• WHAT THIS TASK INVOLVES:
Here are the records. Write out exactly the lines between the one holding "S 2.102 6.067 21.776" and the one holding "Te 4.167 7.274 62.537", inclusive.

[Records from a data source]
________________________________________

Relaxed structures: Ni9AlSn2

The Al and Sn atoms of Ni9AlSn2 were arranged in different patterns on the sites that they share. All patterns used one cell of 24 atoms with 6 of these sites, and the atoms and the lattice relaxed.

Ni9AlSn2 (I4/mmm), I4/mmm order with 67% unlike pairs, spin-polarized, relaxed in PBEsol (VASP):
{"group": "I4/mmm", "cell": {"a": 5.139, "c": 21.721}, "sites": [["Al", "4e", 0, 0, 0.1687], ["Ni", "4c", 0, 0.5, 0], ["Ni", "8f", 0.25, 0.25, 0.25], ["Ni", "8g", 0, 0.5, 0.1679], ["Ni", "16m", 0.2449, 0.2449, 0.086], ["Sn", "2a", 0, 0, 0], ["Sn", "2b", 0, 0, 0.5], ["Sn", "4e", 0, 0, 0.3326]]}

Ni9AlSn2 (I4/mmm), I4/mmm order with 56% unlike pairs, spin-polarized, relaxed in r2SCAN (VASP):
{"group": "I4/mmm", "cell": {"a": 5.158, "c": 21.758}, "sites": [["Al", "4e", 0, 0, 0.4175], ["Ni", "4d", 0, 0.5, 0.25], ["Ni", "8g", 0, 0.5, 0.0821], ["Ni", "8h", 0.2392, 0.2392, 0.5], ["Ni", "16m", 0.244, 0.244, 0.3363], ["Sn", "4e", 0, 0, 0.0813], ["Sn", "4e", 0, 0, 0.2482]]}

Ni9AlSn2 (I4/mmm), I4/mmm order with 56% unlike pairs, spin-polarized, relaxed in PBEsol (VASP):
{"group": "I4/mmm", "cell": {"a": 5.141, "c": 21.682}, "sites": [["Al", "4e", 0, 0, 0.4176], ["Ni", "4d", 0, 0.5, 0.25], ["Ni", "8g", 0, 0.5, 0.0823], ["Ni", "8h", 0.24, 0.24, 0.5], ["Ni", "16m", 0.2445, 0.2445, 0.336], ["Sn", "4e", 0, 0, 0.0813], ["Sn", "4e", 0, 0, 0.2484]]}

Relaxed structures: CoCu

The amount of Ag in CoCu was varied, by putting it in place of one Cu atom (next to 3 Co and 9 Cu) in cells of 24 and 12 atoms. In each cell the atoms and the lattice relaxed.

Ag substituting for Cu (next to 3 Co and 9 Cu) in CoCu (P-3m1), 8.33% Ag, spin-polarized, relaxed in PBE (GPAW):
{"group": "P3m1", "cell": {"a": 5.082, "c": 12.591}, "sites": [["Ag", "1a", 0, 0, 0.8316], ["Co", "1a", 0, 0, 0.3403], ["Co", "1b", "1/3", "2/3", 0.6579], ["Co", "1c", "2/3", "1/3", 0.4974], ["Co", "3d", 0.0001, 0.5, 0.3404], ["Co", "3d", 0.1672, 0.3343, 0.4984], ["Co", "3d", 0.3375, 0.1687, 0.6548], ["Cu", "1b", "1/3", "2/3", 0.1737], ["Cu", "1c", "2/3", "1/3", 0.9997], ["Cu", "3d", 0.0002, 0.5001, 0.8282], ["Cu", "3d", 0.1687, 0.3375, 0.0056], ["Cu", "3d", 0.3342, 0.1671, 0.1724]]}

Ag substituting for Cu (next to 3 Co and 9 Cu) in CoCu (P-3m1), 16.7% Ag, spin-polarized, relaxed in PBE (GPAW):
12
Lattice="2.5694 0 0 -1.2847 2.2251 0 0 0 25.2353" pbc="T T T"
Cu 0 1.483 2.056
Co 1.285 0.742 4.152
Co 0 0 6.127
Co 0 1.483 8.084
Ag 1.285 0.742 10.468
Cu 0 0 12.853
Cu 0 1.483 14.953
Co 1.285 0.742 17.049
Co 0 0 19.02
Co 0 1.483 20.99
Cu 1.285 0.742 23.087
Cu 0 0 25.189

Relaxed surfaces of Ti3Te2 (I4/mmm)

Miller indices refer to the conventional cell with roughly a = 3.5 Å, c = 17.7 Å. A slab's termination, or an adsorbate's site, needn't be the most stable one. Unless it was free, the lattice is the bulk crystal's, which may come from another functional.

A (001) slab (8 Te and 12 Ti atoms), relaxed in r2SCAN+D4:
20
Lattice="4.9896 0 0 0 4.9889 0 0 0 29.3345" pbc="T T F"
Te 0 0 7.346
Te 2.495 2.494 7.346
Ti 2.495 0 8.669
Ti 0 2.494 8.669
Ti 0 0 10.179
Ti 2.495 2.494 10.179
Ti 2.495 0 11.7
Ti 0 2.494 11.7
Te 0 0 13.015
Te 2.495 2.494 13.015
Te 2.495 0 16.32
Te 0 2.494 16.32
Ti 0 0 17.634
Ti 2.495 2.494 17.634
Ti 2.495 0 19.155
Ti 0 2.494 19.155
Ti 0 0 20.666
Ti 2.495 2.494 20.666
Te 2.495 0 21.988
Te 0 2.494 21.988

________________________________________

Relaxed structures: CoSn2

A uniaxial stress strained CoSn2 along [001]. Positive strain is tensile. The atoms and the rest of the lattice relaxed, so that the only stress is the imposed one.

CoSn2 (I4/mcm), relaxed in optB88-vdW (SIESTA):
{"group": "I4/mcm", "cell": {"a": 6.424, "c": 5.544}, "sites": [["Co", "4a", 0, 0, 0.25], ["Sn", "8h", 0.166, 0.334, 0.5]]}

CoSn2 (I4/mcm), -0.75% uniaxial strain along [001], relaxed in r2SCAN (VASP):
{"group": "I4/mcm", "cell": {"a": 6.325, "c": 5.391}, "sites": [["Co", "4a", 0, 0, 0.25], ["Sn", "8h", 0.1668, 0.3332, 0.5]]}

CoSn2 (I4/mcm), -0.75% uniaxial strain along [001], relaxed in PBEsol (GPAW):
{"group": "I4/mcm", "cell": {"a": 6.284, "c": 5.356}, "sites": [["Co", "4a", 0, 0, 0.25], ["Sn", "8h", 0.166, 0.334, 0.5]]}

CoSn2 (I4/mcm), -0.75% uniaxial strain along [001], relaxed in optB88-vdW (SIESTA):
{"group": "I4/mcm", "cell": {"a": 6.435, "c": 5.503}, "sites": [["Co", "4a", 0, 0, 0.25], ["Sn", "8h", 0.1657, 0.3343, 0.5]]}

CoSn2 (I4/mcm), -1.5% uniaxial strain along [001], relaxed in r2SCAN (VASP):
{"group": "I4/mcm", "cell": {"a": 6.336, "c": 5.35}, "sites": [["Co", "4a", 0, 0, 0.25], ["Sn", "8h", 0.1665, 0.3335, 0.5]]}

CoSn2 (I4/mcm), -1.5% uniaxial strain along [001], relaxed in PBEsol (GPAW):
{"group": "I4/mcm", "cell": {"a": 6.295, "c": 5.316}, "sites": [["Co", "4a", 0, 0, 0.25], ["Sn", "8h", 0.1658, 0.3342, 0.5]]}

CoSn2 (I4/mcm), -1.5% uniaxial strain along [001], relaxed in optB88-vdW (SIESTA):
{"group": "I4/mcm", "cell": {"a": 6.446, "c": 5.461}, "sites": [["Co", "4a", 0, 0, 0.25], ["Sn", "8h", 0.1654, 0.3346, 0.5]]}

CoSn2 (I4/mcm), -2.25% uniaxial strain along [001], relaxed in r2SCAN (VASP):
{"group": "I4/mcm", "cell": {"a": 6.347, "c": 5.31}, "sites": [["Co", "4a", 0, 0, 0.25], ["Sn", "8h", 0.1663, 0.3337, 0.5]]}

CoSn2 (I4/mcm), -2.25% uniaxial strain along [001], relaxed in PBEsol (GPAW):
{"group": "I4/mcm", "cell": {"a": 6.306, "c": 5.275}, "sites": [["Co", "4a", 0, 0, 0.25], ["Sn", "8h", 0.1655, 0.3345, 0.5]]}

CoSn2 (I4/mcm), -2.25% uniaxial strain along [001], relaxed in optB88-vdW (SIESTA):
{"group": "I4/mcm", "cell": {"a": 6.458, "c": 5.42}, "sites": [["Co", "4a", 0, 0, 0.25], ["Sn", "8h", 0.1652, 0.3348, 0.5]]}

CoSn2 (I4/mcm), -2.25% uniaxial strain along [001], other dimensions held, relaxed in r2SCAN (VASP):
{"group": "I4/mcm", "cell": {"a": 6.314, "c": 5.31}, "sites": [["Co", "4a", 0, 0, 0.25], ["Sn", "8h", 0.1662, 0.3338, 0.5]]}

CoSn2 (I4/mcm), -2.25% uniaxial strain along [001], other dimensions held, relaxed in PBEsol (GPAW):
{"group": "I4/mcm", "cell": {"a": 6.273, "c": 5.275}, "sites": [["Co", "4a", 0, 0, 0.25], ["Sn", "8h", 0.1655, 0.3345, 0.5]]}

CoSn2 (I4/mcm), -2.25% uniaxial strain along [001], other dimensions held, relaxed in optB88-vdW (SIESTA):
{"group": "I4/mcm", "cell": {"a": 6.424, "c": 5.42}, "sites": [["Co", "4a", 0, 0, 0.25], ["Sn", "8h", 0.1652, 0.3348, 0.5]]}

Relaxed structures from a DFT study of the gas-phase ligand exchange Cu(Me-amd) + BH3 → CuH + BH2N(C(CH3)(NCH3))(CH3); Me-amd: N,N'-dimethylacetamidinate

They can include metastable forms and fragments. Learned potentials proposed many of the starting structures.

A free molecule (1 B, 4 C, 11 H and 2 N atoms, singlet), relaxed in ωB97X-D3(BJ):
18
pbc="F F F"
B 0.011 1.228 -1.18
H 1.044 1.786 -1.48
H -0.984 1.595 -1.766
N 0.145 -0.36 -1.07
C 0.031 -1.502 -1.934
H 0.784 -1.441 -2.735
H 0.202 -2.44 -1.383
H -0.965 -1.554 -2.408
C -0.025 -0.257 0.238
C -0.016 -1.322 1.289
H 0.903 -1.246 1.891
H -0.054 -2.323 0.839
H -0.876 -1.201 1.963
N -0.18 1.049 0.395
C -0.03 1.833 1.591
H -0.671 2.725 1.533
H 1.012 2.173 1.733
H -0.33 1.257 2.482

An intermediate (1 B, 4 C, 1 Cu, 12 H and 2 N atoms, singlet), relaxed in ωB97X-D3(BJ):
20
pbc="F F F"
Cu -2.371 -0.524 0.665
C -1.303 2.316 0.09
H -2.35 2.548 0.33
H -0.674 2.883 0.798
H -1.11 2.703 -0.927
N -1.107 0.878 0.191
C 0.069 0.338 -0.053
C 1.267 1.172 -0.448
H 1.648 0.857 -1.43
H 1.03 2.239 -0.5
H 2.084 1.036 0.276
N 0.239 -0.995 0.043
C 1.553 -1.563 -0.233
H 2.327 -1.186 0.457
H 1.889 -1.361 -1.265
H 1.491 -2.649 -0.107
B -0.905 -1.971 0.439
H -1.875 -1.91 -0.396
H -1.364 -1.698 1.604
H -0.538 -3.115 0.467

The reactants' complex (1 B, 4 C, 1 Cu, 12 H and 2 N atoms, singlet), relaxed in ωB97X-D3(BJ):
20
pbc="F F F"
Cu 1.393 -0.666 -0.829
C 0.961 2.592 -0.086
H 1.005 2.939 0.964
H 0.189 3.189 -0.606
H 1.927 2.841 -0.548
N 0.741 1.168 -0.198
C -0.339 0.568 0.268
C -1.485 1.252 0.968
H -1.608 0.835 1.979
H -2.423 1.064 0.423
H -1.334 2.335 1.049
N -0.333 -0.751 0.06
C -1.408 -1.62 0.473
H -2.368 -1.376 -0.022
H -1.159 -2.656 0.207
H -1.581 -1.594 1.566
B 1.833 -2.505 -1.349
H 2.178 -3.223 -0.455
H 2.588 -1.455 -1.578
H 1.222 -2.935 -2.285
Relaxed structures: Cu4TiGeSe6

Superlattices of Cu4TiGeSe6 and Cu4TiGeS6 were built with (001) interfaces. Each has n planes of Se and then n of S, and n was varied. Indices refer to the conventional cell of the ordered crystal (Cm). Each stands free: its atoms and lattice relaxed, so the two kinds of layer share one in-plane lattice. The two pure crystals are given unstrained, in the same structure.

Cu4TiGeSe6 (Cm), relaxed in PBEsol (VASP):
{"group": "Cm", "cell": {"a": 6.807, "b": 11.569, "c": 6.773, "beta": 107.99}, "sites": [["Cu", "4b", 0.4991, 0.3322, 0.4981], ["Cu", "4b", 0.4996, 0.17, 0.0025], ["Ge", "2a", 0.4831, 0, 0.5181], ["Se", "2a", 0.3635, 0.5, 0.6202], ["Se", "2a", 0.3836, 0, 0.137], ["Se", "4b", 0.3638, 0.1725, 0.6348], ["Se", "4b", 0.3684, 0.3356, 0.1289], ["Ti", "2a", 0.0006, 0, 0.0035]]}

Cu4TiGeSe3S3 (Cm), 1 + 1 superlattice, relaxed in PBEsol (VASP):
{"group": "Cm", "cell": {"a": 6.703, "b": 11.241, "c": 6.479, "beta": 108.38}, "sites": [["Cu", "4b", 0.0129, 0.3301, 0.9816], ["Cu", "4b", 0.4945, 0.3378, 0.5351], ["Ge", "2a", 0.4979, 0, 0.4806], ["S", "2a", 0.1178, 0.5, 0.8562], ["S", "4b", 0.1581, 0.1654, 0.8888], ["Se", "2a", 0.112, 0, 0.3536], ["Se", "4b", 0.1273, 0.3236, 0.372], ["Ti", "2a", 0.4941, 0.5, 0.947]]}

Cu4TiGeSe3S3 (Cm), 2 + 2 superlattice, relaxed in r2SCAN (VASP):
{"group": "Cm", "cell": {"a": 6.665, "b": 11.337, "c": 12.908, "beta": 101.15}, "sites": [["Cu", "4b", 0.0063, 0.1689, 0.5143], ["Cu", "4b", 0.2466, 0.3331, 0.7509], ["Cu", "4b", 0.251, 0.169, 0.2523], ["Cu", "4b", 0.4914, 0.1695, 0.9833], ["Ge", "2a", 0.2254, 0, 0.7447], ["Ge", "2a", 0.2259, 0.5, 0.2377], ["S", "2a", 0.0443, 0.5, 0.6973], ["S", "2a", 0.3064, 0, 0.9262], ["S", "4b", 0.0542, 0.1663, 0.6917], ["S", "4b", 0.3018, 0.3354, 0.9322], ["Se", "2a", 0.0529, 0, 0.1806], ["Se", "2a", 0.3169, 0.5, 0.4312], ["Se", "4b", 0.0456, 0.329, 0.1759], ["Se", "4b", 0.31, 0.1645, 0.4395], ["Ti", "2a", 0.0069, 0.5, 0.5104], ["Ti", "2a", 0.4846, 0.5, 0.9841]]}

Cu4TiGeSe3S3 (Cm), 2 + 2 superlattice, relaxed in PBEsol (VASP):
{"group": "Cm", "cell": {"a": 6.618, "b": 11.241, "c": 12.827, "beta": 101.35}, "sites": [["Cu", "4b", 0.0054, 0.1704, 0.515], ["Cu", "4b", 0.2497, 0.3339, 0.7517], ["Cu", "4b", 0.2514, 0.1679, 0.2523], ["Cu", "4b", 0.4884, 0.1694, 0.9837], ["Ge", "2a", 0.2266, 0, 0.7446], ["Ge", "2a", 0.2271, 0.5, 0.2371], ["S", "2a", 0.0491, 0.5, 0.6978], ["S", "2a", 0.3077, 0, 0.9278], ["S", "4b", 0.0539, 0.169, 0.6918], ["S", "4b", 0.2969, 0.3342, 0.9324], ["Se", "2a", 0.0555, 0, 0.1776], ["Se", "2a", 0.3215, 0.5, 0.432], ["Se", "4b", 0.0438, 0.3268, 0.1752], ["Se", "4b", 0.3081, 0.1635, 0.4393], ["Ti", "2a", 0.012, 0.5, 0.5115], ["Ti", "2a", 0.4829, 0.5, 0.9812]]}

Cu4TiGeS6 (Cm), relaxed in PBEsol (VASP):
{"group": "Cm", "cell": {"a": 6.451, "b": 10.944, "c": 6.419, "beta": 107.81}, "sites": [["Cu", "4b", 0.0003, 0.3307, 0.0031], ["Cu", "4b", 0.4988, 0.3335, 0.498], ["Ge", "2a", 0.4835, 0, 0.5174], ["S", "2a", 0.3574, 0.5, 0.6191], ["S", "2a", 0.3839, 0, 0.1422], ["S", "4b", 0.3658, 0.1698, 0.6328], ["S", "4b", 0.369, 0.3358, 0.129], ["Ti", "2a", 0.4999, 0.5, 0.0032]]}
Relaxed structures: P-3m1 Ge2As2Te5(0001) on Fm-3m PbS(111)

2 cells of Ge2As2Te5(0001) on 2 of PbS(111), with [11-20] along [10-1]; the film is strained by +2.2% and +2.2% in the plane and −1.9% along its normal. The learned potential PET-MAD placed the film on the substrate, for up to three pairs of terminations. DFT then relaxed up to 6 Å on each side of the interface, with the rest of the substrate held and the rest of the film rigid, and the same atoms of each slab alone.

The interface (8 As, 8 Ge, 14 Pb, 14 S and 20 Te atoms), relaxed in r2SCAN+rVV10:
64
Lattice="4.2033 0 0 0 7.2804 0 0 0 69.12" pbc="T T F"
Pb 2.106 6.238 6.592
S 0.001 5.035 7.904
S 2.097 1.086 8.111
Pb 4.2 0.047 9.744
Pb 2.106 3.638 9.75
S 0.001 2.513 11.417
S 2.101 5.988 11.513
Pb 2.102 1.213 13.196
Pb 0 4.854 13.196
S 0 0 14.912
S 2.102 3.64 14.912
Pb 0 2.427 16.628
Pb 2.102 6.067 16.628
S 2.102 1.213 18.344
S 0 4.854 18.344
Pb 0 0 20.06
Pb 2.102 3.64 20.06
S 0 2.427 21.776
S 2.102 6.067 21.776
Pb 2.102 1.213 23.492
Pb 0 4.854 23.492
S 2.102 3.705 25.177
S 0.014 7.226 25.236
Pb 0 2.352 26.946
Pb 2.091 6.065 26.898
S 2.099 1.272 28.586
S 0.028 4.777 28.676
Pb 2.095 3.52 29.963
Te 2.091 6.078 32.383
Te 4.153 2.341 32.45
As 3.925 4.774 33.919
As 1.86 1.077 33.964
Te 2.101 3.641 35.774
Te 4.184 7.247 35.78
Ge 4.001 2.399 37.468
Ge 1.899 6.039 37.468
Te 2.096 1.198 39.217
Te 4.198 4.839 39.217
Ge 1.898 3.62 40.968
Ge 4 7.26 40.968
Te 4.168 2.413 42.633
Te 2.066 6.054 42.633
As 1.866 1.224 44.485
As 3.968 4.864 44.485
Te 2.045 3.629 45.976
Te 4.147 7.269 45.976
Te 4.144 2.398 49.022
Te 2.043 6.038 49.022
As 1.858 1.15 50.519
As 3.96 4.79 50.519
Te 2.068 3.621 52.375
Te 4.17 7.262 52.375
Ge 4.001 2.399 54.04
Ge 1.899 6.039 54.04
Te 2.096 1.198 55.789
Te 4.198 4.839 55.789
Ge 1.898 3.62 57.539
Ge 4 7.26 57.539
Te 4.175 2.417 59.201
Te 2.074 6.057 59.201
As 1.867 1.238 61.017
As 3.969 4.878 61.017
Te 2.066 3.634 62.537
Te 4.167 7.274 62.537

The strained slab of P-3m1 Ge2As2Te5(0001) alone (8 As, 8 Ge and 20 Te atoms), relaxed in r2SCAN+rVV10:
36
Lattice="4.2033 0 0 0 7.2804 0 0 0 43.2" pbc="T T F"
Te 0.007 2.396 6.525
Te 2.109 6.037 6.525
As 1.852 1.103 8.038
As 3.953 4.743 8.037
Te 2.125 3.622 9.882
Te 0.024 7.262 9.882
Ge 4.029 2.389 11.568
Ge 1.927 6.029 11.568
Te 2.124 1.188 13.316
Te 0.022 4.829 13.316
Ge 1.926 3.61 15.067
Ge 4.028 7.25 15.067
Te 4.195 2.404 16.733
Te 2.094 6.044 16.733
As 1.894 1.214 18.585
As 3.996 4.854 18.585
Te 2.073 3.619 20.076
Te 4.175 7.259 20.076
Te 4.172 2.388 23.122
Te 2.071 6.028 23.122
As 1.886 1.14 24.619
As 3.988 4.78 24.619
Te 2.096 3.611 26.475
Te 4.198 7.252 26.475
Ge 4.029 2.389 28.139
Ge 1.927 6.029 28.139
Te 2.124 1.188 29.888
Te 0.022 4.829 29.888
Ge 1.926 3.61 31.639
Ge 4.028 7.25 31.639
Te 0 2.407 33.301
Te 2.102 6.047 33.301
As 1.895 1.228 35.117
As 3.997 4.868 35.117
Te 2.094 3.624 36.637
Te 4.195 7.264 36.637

________________________________________

• ANSWER SPACE:
S 2.102 6.067 21.776
Pb 2.102 1.213 23.492
Pb 0 4.854 23.492
S 2.102 3.705 25.177
S 0.014 7.226 25.236
Pb 0 2.352 26.946
Pb 2.091 6.065 26.898
S 2.099 1.272 28.586
S 0.028 4.777 28.676
Pb 2.095 3.52 29.963
Te 2.091 6.078 32.383
Te 4.153 2.341 32.45
As 3.925 4.774 33.919
As 1.86 1.077 33.964
Te 2.101 3.641 35.774
Te 4.184 7.247 35.78
Ge 4.001 2.399 37.468
Ge 1.899 6.039 37.468
Te 2.096 1.198 39.217
Te 4.198 4.839 39.217
Ge 1.898 3.62 40.968
Ge 4 7.26 40.968
Te 4.168 2.413 42.633
Te 2.066 6.054 42.633
As 1.866 1.224 44.485
As 3.968 4.864 44.485
Te 2.045 3.629 45.976
Te 4.147 7.269 45.976
Te 4.144 2.398 49.022
Te 2.043 6.038 49.022
As 1.858 1.15 50.519
As 3.96 4.79 50.519
Te 2.068 3.621 52.375
Te 4.17 7.262 52.375
Ge 4.001 2.399 54.04
Ge 1.899 6.039 54.04
Te 2.096 1.198 55.789
Te 4.198 4.839 55.789
Ge 1.898 3.62 57.539
Ge 4 7.26 57.539
Te 4.175 2.417 59.201
Te 2.074 6.057 59.201
As 1.867 1.238 61.017
As 3.969 4.878 61.017
Te 2.066 3.634 62.537
Te 4.167 7.274 62.537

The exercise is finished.